I was just referred to the Fire & Knives cooking and food site with the “recommendation” that “Here’s a nice little food site that is snobbier than youse guys…” I decided it was a keeper when I laughed out loud at this description of wonder bread in a new shape:
Cunning bakers have responded, not with an authentic baguette but with a preservative-laden, turd-shaped travesty called — with callous humour — a French Stick. It’s exactly the same rubbish they extrude into white loaves but delivered in a staggeringly inconvenient shape. Trying to eat a sandwich made with one is like trying to fellate a torpedo.
But where he really got me was with his description of real fast food, as in, food prepared by a short order cook. In Boston last year I sat at the counter in Charlie’s Sandwich Shop, and watched one man prepare maybe 35 dishes while I waited for and then ate my breakfast. The cook, who reminded me of Robert Forster, was an absolute machine, keeping as many as 8-10 dishes on the stove and griddle at once, keeping everything going in parallel, but staggered so as to bring each table up together, without making other dishes wait and get cold.

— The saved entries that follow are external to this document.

Simulation summary

rev-vdW-DF2 run on the reaction Ru(tmm)(CO)3* → Ru(CH2C(CH)CH2)(CO)3* + H* on Ru/Si-terminated CsCl-type RuSi(110), tmm: trimethylenemethane (remark: this method puts whole depositions too far uphill) finished: reaction energy for separately adsorbed reactants and products = -1.39 eV
rev-vdW-DF2 run on reaction AlCpCl2* → AlCl2* + (Cp)* on Al-terminated Al3Ta(110) (remark: this method puts whole depositions too far uphill) finished: reaction energy for separately adsorbed reactants and products = 0.49 eV
HSE06-D3(BJ)//r2SCAN+rVV10 run on a-Si3N4 with an areal density of 4.3 per nm² for NH2 and 4.3 per nm² for NH, reaction [C2H3O2]* + Mo(C6H6)2 → [C2H3O2]Mo(C6H6)* + C6H6 at a full inhibitor layer of acetic acid (bound by AcOH + NH2* → C2H3O2* + NH3; 4.3 per nm²), less one molecule per cell,, surface cell area 1.16 nm² (remark: not checked against measurements; a structure isn't fully relaxed; its edge-sharing tetrahedra may be unusually reactive; one patch of a glass that a learned potential made; the separated products may be too high; the slab has a lower form) finished: reaction energy between isolated reactants and isolated products = -0.02 eV
HSE06-D3(BJ)//r2SCAN+rVV10 run on otherwise H-covered Si(001)-2×1, strained by +1.5% in its plane, reaction Cl* + H* → HCl(g) (recombinative desorption) at the two atoms of one dimer (Si-Cl and Si-H), 2.44 nm² cell (remark: not checked against measurements; a bare dimer is flat rather than buckled in some state; on this stretched face a flat dimer may be lower) finished: E_rxn to fully separated products = 3.00 eV
RPBE//rev-vdW-DF2 run on HCl* dissociation to Cl* and H* on the Si-terminated Mo3Si(110) surface (remark: not checked against measurements) finished: reaction energy for separately adsorbed reactants and products = -0.72 eV
RPBE//rev-vdW-DF2 run on the reaction Ru(tmm)(CO)3* → Ru(CH2C(CH)CH2)(CO)3* + H* on Ru(10-15), tmm: trimethylenemethane (remark: this method puts whole depositions too far uphill) finished: reaction energy for separately adsorbed reactants and products = -0.69 eV
optB88-vdW//rev-vdW-DF2 run on the reaction SiF4* → SiF3* + F* on W(110) (remark: not checked against measurements) finished: reaction energy for separately adsorbed reactants and products = -0.80 eV
RPBE//rev-vdW-DF2 run on elementary step SiClOH* + * → OH* + SiCl* on tetragonal MoSi2(112) with Si termination (remark: not checked against measurements; the surface itself rearranges) finished: reaction energy for separately adsorbed reactants and products = -0.25 eV
HSE06-D3(BJ)//r2SCAN+rVV10 run on H-terminated Si(001)-(2×1) under +1.5% biaxial strain, reaction Ge (second layer) + Si (top layer) → Ge (top layer) + Si (second layer) (direct exchange between the top two layers; the two bonded atoms swap places directly, with no adatom or vacancy to help), 2.44 nm² supercell (remark: not checked against measurements; a bare dimer is flat rather than buckled in some state; on this stretched face a flat dimer may be lower) finished: reaction energy = 0.11 eV
rev-vdW-DF2 run on Sc(C2H5)Br2* + H* -> ScBr2* + C2H6* on Al/Sc-terminated Al3Sc (111) (remark: this method puts whole depositions too far uphill) finished: reaction energy for separately adsorbed reactants and products = 0.02 eV
optB88-vdW//rev-vdW-DF2 run on loss of the CH2C(CH)CH2 ligand from Ru(CH2C(CH)CH2)* to give Ru* + CH2C(CH)CH2* on the Al termination of RuAl(100) (remark: this method puts whole depositions too far uphill) finished: reaction energy for separately adsorbed reactants and products = 0.00 eV
r2SCAN+rVV10//rev-vdW-DF2 run on bond scission in Ta(NH3)Cl* to give TaCl* and NH3* on the N-terminated ε-TaN(10-11) slab (remark: this method puts whole depositions too far uphill) finished: reaction energy for separately adsorbed reactants and products = -0.40 eV
optB88-vdW//r2SCAN+rVV10 run on a-SiO2 with a surface OH coverage of 4.1 per nm², reaction O-H* + Ru(EtCp)2 → O-Ru(EtCp)* + EtCpH (Ru(EtCp)2 = bis(ethylcyclopentadienyl)ruthenium) at a full inhibitor layer of butanoic acid (bound by nPrCOOH + OH* → C4H7O2* + H2O; 3.4 per nm²), less one molecule per cell,, surface cell area 1.45 nm² (remark: not checked against measurements; one patch of a glass that a learned potential made; the separated products may be too high; the slab has a lower form) finished: reaction energy between isolated reactants and isolated products = 1.34 eV
r2SCAN+rVV10//rev-vdW-DF2 run on surface decomposition of SiH2Cl2* to SiHCl2* + H* on the Si termination of Mo5Si3(110) (remark: not checked against measurements) finished: reaction energy for separately adsorbed reactants and products = -0.76 eV
r2SCAN+rVV10//rev-vdW-DF2 run on reaction TaH3(Cp)* → TaH3* + (Cp)* on Si-terminated TaSi2(10-12) (remark: this method puts whole depositions too far uphill; the surface itself rearranges) finished: reaction energy for separately adsorbed reactants and products = 1.52 eV
RPBE//rev-vdW-DF2 run on N(CH3)2* → CH3NCH2* + H* on Cu(111) (remark: not checked against measurements) finished: reaction energy for separately adsorbed reactants and products = 0.04 eV
r2SCAN+rVV10//rev-vdW-DF2 run on Al(CH3CH(CH2)CH3)3* → Al(CH3CH(CH2)CH3)2* + CH3CH(CH2)CH3* on the Al/Ni-terminated NiAl(110) surface (remark: this method puts whole depositions too far uphill) finished: reaction energy for separately adsorbed reactants and products = -0.39 eV
r2SCAN+rVV10 run on amorphous SiOₓ with x = 1.75 (modelled as Si40O70), reaction Si-O + H2O → Si-OH + H-O of one molecule with one Si-O bond, at one 1.64 Å bond picked for a low transition state and for a low product, with the attacked Si bonded to 3 O and 1 Si, and the leaving O to 2 Si at an angle of 139° to the bond (remark: this method missed its lab check on reaction energies; the glass is a bond-switching model) finished: reaction energy ΔE referenced to the isolated molecule and the bare glass, negative if favorable = -0.71 eV
PBE0-D3(BJ) on r2SCAN+rVV10 geometries run on Al2SiO5 in the amorphous state, reaction Si-O + HF → Si-F + H-O of one molecule with one Si-O bond, one reaction site chosen for a low transition state: 1.72 Å bond, attacked Si 5-fold coordinated by O, leaving O linked to 1 Si and 2 Al, making angles of 98° and 132° with the bond (remark: the same calculation in r2SCAN+rVV10 missed its lab check on reaction energies; a learned potential made the glass; the search is unsure in glasses with a metal; the molecule splits at another bond first) finished: reaction energy ΔE referenced to the isolated molecule and the bare glass, negative if favorable = -0.46 eV
rev-vdW-DF2 run on the reaction AlH(CH3)Cl* → AlHCl* + CH3* on Al-terminated γ-TiAl(110) (remark: this method puts whole depositions too far uphill) finished: reaction energy for separately adsorbed reactants and products = 0.41 eV
r2SCAN+rVV10 run on bare Mo(110) surface, reaction [C4H4N]* + MoCl5 → Cl* + [C4H4N]MoCl4* at a full inhibitor layer of pyrrole (bound by pyrrole → C4H4N* + ½ H2; 4.6 per nm²), surface cell area 1.54 nm² (remark: not checked against measurements) finished: reaction energy from the separated reactants to the adsorbed products = -1.75 eV
r2SCAN+rVV10//rev-vdW-DF2 run on bond-breaking step that turns adsorbed AlCl2 into adsorbed AlCl plus chlorine adatom on Al/Rh-terminated RhAl(110) (remark: this method puts whole depositions too far uphill) finished: reaction energy for separately adsorbed reactants and products = -0.19 eV
rev-vdW-DF2 run on bond-breaking step that turns adsorbed SiClI2 into adsorbed SiI2 plus chlorine adatom on Co/Si-terminated CoSi2(110) (remark: not checked against measurements; an adsorbate has partly split) finished: reaction energy for separately adsorbed reactants and products = 0.03 eV
RPBE//rev-vdW-DF2 run on reaction Ir(cyclo[CCH2CH2CHCHCH2CH2CH])(Cp)* → Ir(Cp)* + cyclo[CCH2CH2CHCHCH2CH2CH]* on Ir(111) (remark: this method puts whole depositions too far uphill) finished: reaction energy for separately adsorbed reactants and products = -0.21 eV
HSE06-D3(BJ)//r2SCAN+rVV10 run on a-HfO2 with a surface OH coverage of 6.7 per nm², reaction MoO2Cl2 → MoO2Cl* + Cl* at a full inhibitor layer of trimethoxy(propyl)silane (bound by Si(nPr)(OMe)3 + H* → SiC5H13O2* + CH4O; 2.5 per nm²), surface cell area 1.19 nm² (remark: not checked against measurements; in the adsorbed product the ligand only bridges to the surface; one patch of a glass that a learned potential made) finished: reaction energy from the separated reactants to the adsorbed products = -1.39 eV
r2SCAN+rVV10 run on bare Pt(111) surface, reaction Mo(CO)6 → Mo(CO)5* + CO*, surface cell area 1.07 nm² (remark: not checked against measurements; its electronic state is in doubt) finished: reaction energy with the products still adsorbed and the surface annealed, referenced to the separated reactants = -3.94 eV
r2SCAN+rVV10//rev-vdW-DF2 run on bond-breaking step that turns adsorbed Hf(NH)Br into adsorbed HfNBr plus hydrogen adatom on Hf/N-terminated HfN(100) (remark: this method puts whole depositions too far uphill; the program warned about an electronic state) finished: reaction energy for separately adsorbed reactants and products = 0.28 eV
r2SCAN+rVV10 run on hydroxylated α-Al2O3(0001), with 15.3 bridging OH per nm², reaction O-H* + O-Hf(NEtMe)3* → (O)2Hf(NEtMe)2* + HNEtMe (later ligand exchange; following O-H* + Hf(NEtMe)4 → O-Hf(NEtMe)3* + HNEtMe; the grafted Hf is bonded to one O and two OH of the surface), 1.37 nm² cell (remark: not checked against measurements) finished: E_rxn to fully separated products = 0.77 eV, ΔE_rxn (separated products, best site found) = 0.18 eV, ΔEr to the adsorbed product state, prior to desorption = -0.25 eV, desorption energy of the volatile product = 1.02 eV
rev-vdW-DF2 run on the reaction cyclo[CCCH2CCCHCHCH]* → CH2CCCHCHCHCC* on Al/Ir-terminated IrAl(110) (remark: not checked against measurements) finished: reaction energy for separately adsorbed reactants and products = 0.15 eV
rev-vdW-DF2 run on bond-breaking step that turns adsorbed CH3N(CH3)CH2CHN(CH)CH3 into adsorbed CH3N(CH3)CH2CHN(C)CH3 plus hydrogen adatom on Al/Co-terminated CoAl(110) (remark: not checked against measurements) finished: reaction energy for separately adsorbed reactants and products = -0.49 eV
r2SCAN+rVV10//rev-vdW-DF2 run on *Mo(NH)I2 → *MoI2 + *NH on β-Mo2N(001) (Mo/N-terminated) (remark: this method puts whole depositions too far uphill; the program warned about an electronic state) finished: reaction energy for separately adsorbed reactants and products = 0.17 eV
rev-vdW-DF2 on r2SCAN+rVV10 geometries run on phosphosilicate glass with one P to eight Si (modelled as Si32P4O74), reaction P=O + HF → P(F)-OH of one molecule with one P=O bond, at one 1.46 Å bond picked as typical, with the attacked P bonded to 4 O, and the double bond's O to 1 P (remark: the same calculation in r2SCAN+rVV10 missed its lab check on reaction energies; the glass is a bond-switching model) finished: reaction energy ΔE referenced to the isolated molecule and the bare glass, negative if favorable = 0.02 eV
Calculated properties

Ba2Sr2O3 (Cmm2); vdW-DF-C09; ΔEf: -2.39 eV/atom
Cd3STe2 (Imm2), -1% isotropic strain within the (001) plane; HSE06; computed band gap: 1.34 eV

Computed values

With PBEsol, we obtain for Al2 Bi3 In2 P1 (R3m) a N(E) within ~0.2 eV of EF of 0.126 states/eV per atom, a Voigt–Reuss–Hill shear modulus of 17.76 GPa, an aggregate Young's modulus Y (VRH) of 46.90 GPa, an elastic stiffness constant C11 of 67.36 GPa, an elastic stiffness constant C12 of 32.00 GPa and an elastic stiffness constant C13 of 27.68 GPa.
With HSE06, we obtain for Au2 In1 Sb1 (R-3m) (+0.8% uniaxial strain along [1-100]) a N(E) within ~0.2 eV of EF of 0.389 states/eV per atom, an average band velocity magnitude at EF of 12.20 10⁵ m/s, a strain energy of -0.061 meV atom⁻¹ and a uniaxial normal stress (compression negative) of -0.042 GPa.
With r2SCAN, we obtain for C2 Hf3 N1 (P-3m1) (+5.4% shear strain between [0001] and [1-100]) a N(E) within ~0.2 eV of EF of 0.149 states/eV per atom, a strain energy of 22.87 meV atom⁻¹ and a shear stress of 11.32 GPa.
Calculations on Al1 Fe1 Ni1 Ta1 (F-43m) with HSE06 yield a N(E) within ~0.2 eV of EF of 0.128 states/eV per atom, a spin polarisation in the vicinity of the Fermi level of 98.90 %, a Voigt–Reuss–Hill shear modulus of 111.5 GPa, an aggregate Young's modulus Y (VRH) of 280.6 GPa, an elastic stiffness constant C11 of 302.9 GPa and an elastic stiffness constant C12 of 139.0 GPa.
Calculations on Au1 Li1 Te1 (F-43m) with HSE06 yield a N(E) within ~0.2 eV of EF of 0.009 states/eV per atom.
With HSE06+D3(BJ), we obtain for hexagonal Sb2Te (-1.6% uniaxial strain along [1-100]) a N(E) within ~0.2 eV of EF of 0.078 states/eV per atom, a strain energy of 1.230 meV atom⁻¹ and a uniaxial normal stress (compression negative) of -0.818 GPa.
With r2SCAN, we obtain for Hf1 Mg5 (Cmmm) a N(E) within ~0.2 eV of EF of 0.606 states/eV per atom.
Calculations on Ba2 In1 Ni2 (R-3m) (at 2 GPa) with PBEsol yield a N(E) within ~0.2 eV of EF of 1.035 states/eV per atom.
With PBEsol, we obtain for Al1 As2 B3 P2 (P3m1) a N(E) within ~0.2 eV of EF of 0.216 states/eV per atom.
Calculations on Hf1 Mg1 Pd2 (Fm-3m) with optB88-vdW yield a N(E) within ~0.2 eV of EF of 0.600 states/eV per atom and an average band velocity magnitude at EF of 5.999 10⁵ m/s.
Calculations on Ag2 Au3 Zn1 (P4/mmm) with optB86b-vdW yield a N(E) within ~0.2 eV of EF of 0.281 states/eV per atom.
Calculations on vanadium diarsenide (VAs2) (P6422) with HSE06 yield a N(E) within ~0.2 eV of EF of 0.440 states/eV per atom.
Calculations on Pb1 V3 (Cmcm) with LDA yield a N(E) within ~0.2 eV of EF of 1.043 states/eV per atom.
Calculations on Ag2 Ni2 Sb1 Sn1 (P4mm) with OFR2 (remark: doubtful) yield a N(E) within ~0.2 eV of EF of 0.440 states/eV per atom.
Calculations on Cd1 Cu1 Y1 (I4mm) (on the lattice of YAgCu) with optB88-vdW yield a N(E) within ~0.2 eV of EF of 0.565 states/eV per atom and an average band velocity magnitude at EF of 4.223 10⁵ m/s.
Calculations on As1 Cu3 S4 (P-43m) with LDA yield a N(E) within ~0.2 eV of EF of 0.317 states/eV per atom.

Most impressively, he never seemed hurried, let alone overwhelmed. Indeed, when a second guy showed up to help plate finished dishes, it seemed like the two of them were less efficient than the cook had been by himself. It was amazing. Although I’ve eaten at the kitchen table at Charlie Trotter’s, where I’ve seen fine food at its finest, that morning in Charlie’s Sandwich Shop was the virtuoso cooking performance I’ve seen in my life.